Should I increase rpaw to a value maximally close to the interatomic distance in my solid (and what benefits it gives - the gain in speed?) or can I leave 2.2 a.u.

Best regards,
Maxim.

Yes, you can increase r_paw in the way you indicate. You will then converge with a lower e_cut and hence faster calculations, with no loss in accuracy (PAW is equivalent to an all-electron calculation for the valence electrons, provided your set of projectors is complete). As always, though, you must test your results carefully. The most precise way to test PAW, although it's time-consuming, is by comparison with the results of a FLAPW calculation, which you can do for example with another open source code called ELK.
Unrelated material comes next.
Simulation summary

single Cu adatom at a close-packed step on the Ir(100) surface / transition-state theory on RPBE with r²SCAN+rVV10's prefactor (remark: the same calculation in r2SCAN+rVV10 missed its lab check on barriers) / rate constant k(25 °C) per path for descent of the step by hopping: 0.89 s⁻¹ / rate constant k(100 °C) per path for descent of the step by hopping: 310 s⁻¹ / rate constant k(250 °C) per path for descent of the step by hopping: 240000 s⁻¹ / rate constant k(400 °C) per path for descent of the step by hopping: 9.7e+06 s⁻¹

jzwanzig wrote:When you are building the PAW sets you should be also running them in abinit (at least if they look at all reasonable) on something very simple and fast; use pawprtvol -3 and look at the output, it will show you if you are getting occupations and or D_ij's that are too big for the code to work well.

Thank you all!
I've done physical quantities test of cubic zro2 using pawprtvol -3 and that's what I got:


It seems that all pseudopotentials are close to FP-LAPW values. But the number of errors differs significantly: we have 0 warnings for Alain Jacques's pseudopotential, and from 44 to 76 warnings for others. The errors are:
"print_ij: WARNING - The matrix seems to have high value(s) !"
"mkdenpos : WARNING - Density went < 0 at ... points"
etc.

I posted the input, output and log files here http://www.speedyshare.com/files/270921 ... tities.zip
Thanks again.

I used ecut=24 Ha for the 2x2x2 cell of solid solution ZrO2-CeO2 with the vacancy. Are pseudopotentials good enough?
If not - I ran the idea of - what else can be adjusted in pseudopotential?
Thanks for your help.

Best regards,
Maxim.